We’re weeks into the court proceedings between AT&T, which is trying to buy Time Warner Inc, and the Justice Department that is suing to block the deal. We’ve heard from economic experts about how prices will soar, and from AT&T’s own execs about how cable is the company’s “cash cow.”

But on Thursday, we finally got to hear from AT&T CEO Randall Stephenson, and he stuck right to the party line. AT&T acquiring Time Warner wouldn’t drive up prices, Stephenson claimed: It will actually be the other way around.

Reuters reports that Stephenson told the court there would be cost savings from the merger:

He said that he wanted to combine what AT&T knew about its customers with Time Warner’s ability to create compelling content.

This would help AT&T, which owns the biggest pay TV company DirecTV, build a cheaper online product that could be partially sustained through advertising, he said.

AT&T’s own lawyer also brought up an initial assessment of the merger, produced by AT&T, which said the deal would have “no significant cost synergies.” Stephenson refuted that analysis and said that later studies showed that it would.

Washington Post reporter Brian Fung said that Stephenson also mentioned AT&T will be coming out with a new streaming service later this month. Called AT&T Watch, it will cost $15 per month instead of the $35 that AT&T currently charges for its streaming service, DirecTV Now. It won’t have any sports channels, however.

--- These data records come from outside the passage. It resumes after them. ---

DFT results

Within r2SCAN meta-GGA, Fe3Zn5 (space group Cmmm) is found to have an average atomic basin volume of iron from Bader analysis of 12.6 Å3 and an average atomic basin volume of zinc from Bader analysis of 13.0 Å3.

the Mg-Ta-Co-Ru compound MgTaCoRu (space group No. 216) was studied in r2SCAN meta-GGA, where its magnitude of ms(Co) with SOC equals 0.76 μ_B.

the Rh-Au-Sn compound RhAu2Sn4 (space group No. 12) was studied in r2SCAN meta-GGA, where its absorption cross section per particle volume (C_abs/V) for a small sphere immersed in water, 400 to 700 nm equals 13 μm²/μm³ and its absorption cross section per particle volume (C_abs/V) for a small sphere immersed in water, 700 to 1350 nm equals 4.0 μm²/μm³.

Ba2N2I (space group C2/c) was studied in r²SCAN+rVV10, where its average atomic basin volume of barium from Bader analysis equals 27.5 Å3, its average atomic basin volume of nitrogen from Bader analysis equals 15.7 Å3 and its average atomic basin volume of iodine from Bader analysis equals 47.3 Å3.

the Cu-Au compound Cu3Au (space group No. 59) was studied in r2SCAN meta-GGA, where its plasma frequency ωp equals 7.81 eV, its √⟨v_F²⟩ equals 10.1 ×10⁵ m/s, its product of resistivity and mean free path equals 8.48 ×10⁻¹⁶ Ω m², its minimum plasma frequency equals 7.12 eV, its largest principal value of ωp equals 8.27 eV and its resistivity × MFP along the best axis equals 7.96 ×10⁻¹⁶ Ω m².

scandium orthovanadate (space group No. 13) was studied in r2SCAN meta-GGA, where its nearest-neighbour bond length d(V–O) equals 1.71 Å and its nearest-neighbour bond length d(Sc–O) equals 2.09 Å.

titanium nickel arsenide (TiNi9As2) (space group No. 123) was studied in r2SCAN meta-GGA, where its calculated Eg equals 0.0 eV.

BaB4O6F2 (space group No. 14) was studied in r2SCAN meta-GGA, where its principal component of the electric field gradient at the barium site equals 6.15 ×10²¹ V/m², its barium electric field gradient (EFG) asymmetry parameter equals 0.83, its Ba quadrupolar coupling constant CQ (absolute value) equals 35.1 MHz and its highest nuclear quadrupole resonance frequency of barium equals 19.5 MHz.

Within r²SCAN+U, thallium mercury uranium chloride (Tl2HgUCl6) (space group No. 1) is found to have a nearest-neighbour bond length d(U–Cl) of 2.62 Å, a nearest-neighbour bond length d(Tl–Cl) of 3.13 Å and a nearest-neighbour bond length d(Tl–Hg) of 3.50 Å.

Within r2SCAN meta-GGA, LaCu2SnSb (space group P4/nmm) is found to have a ρλ product along the least favorable axis of 159 ×10⁻¹⁶ Ω m².

Within r2SCAN meta-GGA, the Pd-Au-In compound Pd2AuIn (space group No. 225) is found to have a PDOS(EF) of palladium 4d orbitals per eV per atom of Pd of 0.26, a PDOS(EF) of gold 5d orbitals per eV per atom of Au of 0.091, a PDOS(EF) of indium 5s orbitals per eV per atom of In of 0.071 and a PDOS(EF) of indium 5p orbitals per eV per atom of In of 0.46.

Within r2SCAN meta-GGA, ordered CaSn0.5Ge0.5 (space group No. 38) is found to have an imaginary dielectric function ε2 (interband only) at 3 eV of 15 and an imaginary dielectric function ε2 (interband only) at 5 eV of 5.9.

Within r²SCAN+rVV10, yttrium magnesium sulfide (Y8MgS4) (space group No. 87) is found to have an elastic constant C16 of 10.2 GPa.

C20H36BrCuN4 (space group I-4m2) was studied in r²SCAN+rVV10, where its E_f equals -0.1 eV per atom.

bismuth palladium oxide (Bi2PdO5) (space group No. 62) was studied in r2SCAN meta-GGA, where its calculated smallest direct gap including spin–orbit coupling (SOC) equals 0.50 eV.

Within r²SCAN+rVV10, potassium cerium selenide (KCe2Se3) (space group No. 194) is found to have an E_f of -2.0 eV per atom.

A new skinny streaming bundle is a good talking point for AT&T in court, but it doesn’t change the fact that historically, mergers in the telecoms industry have been shown to raise prices. AT&T has argued that this won’t apply to this particular merger, since Time Warner is a content company, not a telecoms company. The government (and all rational people who like to watch TV) argue that AT&T will use Time Warner’s content, which includes must-have channels like HBO and CNN, as leverage over its competitors to keep prices high and restrict the success of streaming services.